_Your instructions:_ Find the line containing "F6K2Mn & Fm-3m" in the entries below. Restate it and each line after it, word for word, up to and including the line containing "1T-NbS2 & P-3m1".

_Supplied data:_
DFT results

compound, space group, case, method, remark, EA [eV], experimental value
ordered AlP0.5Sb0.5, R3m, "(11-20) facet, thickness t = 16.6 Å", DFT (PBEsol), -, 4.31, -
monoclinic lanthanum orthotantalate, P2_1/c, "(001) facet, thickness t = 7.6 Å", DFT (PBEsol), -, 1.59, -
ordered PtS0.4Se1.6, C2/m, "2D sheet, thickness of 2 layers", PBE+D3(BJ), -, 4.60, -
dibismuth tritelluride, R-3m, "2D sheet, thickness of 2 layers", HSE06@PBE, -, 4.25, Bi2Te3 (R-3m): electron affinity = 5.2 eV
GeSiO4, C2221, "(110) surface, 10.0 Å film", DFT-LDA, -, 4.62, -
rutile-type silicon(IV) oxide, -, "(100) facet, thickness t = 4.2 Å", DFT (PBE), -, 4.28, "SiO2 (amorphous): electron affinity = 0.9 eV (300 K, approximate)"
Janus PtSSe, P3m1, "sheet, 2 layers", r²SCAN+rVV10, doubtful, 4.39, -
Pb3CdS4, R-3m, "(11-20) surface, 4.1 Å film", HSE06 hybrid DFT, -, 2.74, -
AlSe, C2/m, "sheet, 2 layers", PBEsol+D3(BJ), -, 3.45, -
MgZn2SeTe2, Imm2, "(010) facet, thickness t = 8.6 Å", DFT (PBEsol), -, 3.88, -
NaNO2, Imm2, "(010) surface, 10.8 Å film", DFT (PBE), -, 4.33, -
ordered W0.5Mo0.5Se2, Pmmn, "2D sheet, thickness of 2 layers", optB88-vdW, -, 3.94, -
---
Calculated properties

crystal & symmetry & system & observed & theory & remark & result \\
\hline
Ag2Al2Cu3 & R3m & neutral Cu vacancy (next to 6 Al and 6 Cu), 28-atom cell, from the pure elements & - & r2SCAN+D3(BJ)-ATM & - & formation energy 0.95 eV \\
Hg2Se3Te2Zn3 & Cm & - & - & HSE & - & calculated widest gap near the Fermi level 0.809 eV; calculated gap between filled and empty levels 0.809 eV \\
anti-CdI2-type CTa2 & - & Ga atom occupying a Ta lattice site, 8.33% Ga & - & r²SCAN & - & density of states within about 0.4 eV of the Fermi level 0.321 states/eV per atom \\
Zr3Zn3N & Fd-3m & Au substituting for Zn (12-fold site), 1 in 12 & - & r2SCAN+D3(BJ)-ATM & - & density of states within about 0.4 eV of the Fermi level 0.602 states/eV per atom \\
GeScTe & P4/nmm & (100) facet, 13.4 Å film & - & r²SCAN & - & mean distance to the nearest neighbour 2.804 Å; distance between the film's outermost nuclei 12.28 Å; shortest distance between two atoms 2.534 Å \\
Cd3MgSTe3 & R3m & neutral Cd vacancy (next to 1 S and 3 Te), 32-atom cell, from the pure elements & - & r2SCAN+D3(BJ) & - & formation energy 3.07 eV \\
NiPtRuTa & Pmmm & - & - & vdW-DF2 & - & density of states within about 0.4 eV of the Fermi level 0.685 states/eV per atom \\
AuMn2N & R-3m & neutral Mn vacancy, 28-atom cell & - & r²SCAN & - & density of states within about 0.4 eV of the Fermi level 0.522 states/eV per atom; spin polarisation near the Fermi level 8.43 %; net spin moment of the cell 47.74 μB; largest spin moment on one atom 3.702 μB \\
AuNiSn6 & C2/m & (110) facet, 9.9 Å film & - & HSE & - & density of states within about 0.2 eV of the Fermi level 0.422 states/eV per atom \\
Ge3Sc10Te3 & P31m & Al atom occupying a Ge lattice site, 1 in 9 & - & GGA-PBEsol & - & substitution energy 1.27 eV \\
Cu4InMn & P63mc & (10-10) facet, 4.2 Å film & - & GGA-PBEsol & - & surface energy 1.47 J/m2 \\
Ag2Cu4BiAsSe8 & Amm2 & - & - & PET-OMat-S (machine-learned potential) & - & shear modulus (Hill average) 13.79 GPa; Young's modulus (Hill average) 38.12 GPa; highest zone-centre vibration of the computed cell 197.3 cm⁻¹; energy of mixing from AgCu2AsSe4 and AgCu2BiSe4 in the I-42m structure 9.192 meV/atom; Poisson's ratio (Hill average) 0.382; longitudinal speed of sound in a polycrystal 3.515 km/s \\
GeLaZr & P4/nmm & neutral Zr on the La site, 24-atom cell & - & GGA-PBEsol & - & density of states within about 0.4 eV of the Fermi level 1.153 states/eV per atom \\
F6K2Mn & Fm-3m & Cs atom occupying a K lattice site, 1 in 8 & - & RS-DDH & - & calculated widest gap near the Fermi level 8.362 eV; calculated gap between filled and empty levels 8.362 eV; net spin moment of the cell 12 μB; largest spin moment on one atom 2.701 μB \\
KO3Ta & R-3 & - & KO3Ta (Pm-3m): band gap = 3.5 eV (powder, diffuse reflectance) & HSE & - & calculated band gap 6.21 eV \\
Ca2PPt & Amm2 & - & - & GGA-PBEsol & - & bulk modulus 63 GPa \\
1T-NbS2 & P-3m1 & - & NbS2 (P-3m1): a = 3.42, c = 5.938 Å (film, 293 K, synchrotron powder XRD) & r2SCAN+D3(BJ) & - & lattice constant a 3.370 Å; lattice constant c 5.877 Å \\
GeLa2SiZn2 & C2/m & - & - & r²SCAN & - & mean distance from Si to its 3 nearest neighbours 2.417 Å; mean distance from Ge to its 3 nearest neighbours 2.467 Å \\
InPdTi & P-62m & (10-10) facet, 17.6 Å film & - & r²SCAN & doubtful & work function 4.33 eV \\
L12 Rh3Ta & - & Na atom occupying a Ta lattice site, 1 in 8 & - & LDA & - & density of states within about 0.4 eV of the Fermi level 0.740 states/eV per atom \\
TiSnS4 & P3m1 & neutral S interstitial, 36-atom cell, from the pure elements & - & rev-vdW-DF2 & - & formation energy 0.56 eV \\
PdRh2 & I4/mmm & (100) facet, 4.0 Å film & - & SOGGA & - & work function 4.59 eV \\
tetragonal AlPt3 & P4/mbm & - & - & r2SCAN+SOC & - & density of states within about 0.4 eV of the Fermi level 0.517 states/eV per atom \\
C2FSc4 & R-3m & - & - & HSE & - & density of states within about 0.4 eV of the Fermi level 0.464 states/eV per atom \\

_Reply:_
F6K2Mn & Fm-3m & Cs atom occupying a K lattice site, 1 in 8 & - & RS-DDH & - & calculated widest gap near the Fermi level 8.362 eV; calculated gap between filled and empty levels 8.362 eV; net spin moment of the cell 12 μB; largest spin moment on one atom 2.701 μB \\
KO3Ta & R-3 & - & KO3Ta (Pm-3m): band gap = 3.5 eV (powder, diffuse reflectance) & HSE & - & calculated band gap 6.21 eV \\
Ca2PPt & Amm2 & - & - & GGA-PBEsol & - & bulk modulus 63 GPa \\
1T-NbS2 & P-3m1 & - & NbS2 (P-3m1): a = 3.42, c = 5.938 Å (film, 293 K, synchrotron powder XRD) & r2SCAN+D3(BJ) & - & lattice constant a 3.370 Å; lattice constant c 5.877 Å \\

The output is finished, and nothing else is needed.